Baldwin has long insisted he never pulled the trigger on the 1880s prop gun that killed Hutchins and injured Rust director Joel Souza on October 21, 2021 on the Bonanza Creek Ranch set near Santa Fe, NM. Baldwin, pointing the gun at Hutchins during a rehearsal, says the gun simply went off –  an insistence the FBI disagreed with in its report on the matter released last year. Initially charged by the local D.A. under much more punitive measures, Baldwin, like Gutierrez-Reed, was looking at a maximum of 18 months behind bars and about $5,000 in fines if found guilty.

In that sense, Baldwin was partially vindicated when newly appointed special prosecutors Kari Morrissey and Jason Lewis dismissed involuntary manslaughter claims against the actor this spring because of concerns about the state of the firearm in question and potential modifications that may have occurred. While Morrissey and Lewis have proceeded with their investigation of Gutierrez-Reed, who has pleaded not guilty, the duo made sure to leave the door open to pull Baldwin back into the criminal case if evidence warranted it.
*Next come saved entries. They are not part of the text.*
r2SCAN meta-GGA run on reduced-density amorphous InGaZnO₄ (ρ = 5.53 g cm⁻³), H atom (neighbours Ga at 1.61 Å (which has 3 O), In at 1.96 Å (4 O); nearest O at 2.59 and 2.63 Å) at an O vacancy holding one H (charge 0; as H on metal; the missing O was bonded to 1 In and 2 Ga; nearest metals Ga at 1.6 Å, In at 2.1 Å, Ga at 2.4 Å, In at 3.5 Å and Zn at 3.5 Å) (remark: not checked against measurements; a learned potential made the glass; this form is never the stable one in HSE06) finished: isotropic ¹H hyperfine coupling = 5.2 MHz, principal ¹H hyperfine value (smallest in size) = 3.8 MHz, principal ¹H hyperfine value (middle in size) = 4.7 MHz, principal ¹H hyperfine value (largest in size) = 7.2 MHz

Computed values

r2SCAN gives MgPb3TeS2Se (P1, No. 1) (remark: doubtful: it includes the strain energy of another functional's geometry) a ΔE_mix vs. Cm MgPb3S3Se and Cm MgPb3Te3Se of 37.38 meV atom⁻¹.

crystal, symmetry, system, method, remark, highest stable charge [e], lowest stable charge [e]
YAG (Y3Al5O12), Ia-3d, "C on Al's site, on the 24d site with 4 O neighbours at a mean 1.77 Å", DD-RSH-CAM, a further charge may be stable; this method missed its lab check, 1, -1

DFT results

Compound  Space group  System  Theory  Electron affinity [eV]
orthorhombic In2Ga3As2Sb3 (100)  Imm2  slab thickness = 8.6 Å  vdW-DF3-opt1  4.35
orthorhombic NaBi3O4Br2 (110)  Amm2  slab thickness = 5.9 Å  DFT (PBEsol)  2.75
orthorhombic SnGeO4 (100)  Pmmm  slab thickness = 7.6 Å  DFT (PBEsol)  6.16
monoclinic InBr3 (indium tribromide)  C2/m  2D slab, 2-layer  rev-vdW-DF2  4.80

DFT results

HSEsol predicts that orthorhombic YZn$_{2}$AlSi (Imm2, no. 44) (remark: without LO-TO splitting) has a highest Γ-point phonon frequency of 387 cm-1.

DFT (PBEsol) predicts that monoclinic NbAl$_{7}$ (P2/m, no. 10) (remark: without LO-TO splitting) has a highest Γ-point phonon frequency of 345 cm-1.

That time could be near, maybe.

“Although Alec Baldwin repeatedly denies pulling the trigger, given the tests, findings and observations reported here, the trigger had to be pulled or depressed sufficiently to release the fully cocked or retracted hammer of the evidence revolver,” reads a forensics report commissioned by the prosecutors and made public last week (read the Rust forensics report here).

Weapons examiners Lucien Haag and Michael Haag added in the August 2 report, “If the hammer had not been fully retracted to the rear, and were to slip from the handler’s thumb without the trigger depressed, the half cock or quarter cock notches in the hammer should have prevented the firing pin from reaching any cartridge in the firing chamber.”

Having made their displeasure on how the Rust probe was handled by local police and Santa Fe District Attorney Mary Carmack-Altwies known, whether the special prosecutors now make the move to refile charges against the much-sued Baldwin remains a wildcard even with the new report. “Charges against Mr. Baldwin are being considered but a final decision has not yet been made,” said special prosecutor Morrisey on August 16 after the Haags’ graphics and photography heavy report was submitted. “We won’t be pressured by Ms. Gutierrez’s attorneys or anyone else in this regard.”

Regardless of how that aspect of the case plays out, the already delayed criminal trial was rescheduled Monday from the end of this year to February 21, 2024. Gutierrez-Reed’s lawyer Jason Bowles had no comment on the latest date change when contacted by Deadline.

The reason given for the change was “scheduling issues” around witnesses, I hear from an individual close to the case. New Mexico District Court Judge Mary Marlowe Sommer has penciled in the criminal trial to run through March 6.

That will make it almost a year after a resurrected Rust production began filming in Montana with producer Baldwin back in front of the camera as retired gunslinger Harland Rust and Souza directing.

Completing production a few weeks later, Rust 2.0 saw widower and entertainment lawyer Matthew Hutchins join as an executive producer on both the feature film and a documentary about his wife. The EP role was part of Hutchins’ October 2022 legal settlement with Rust producers after he had filed filed a wrongful-death suit earlier that year.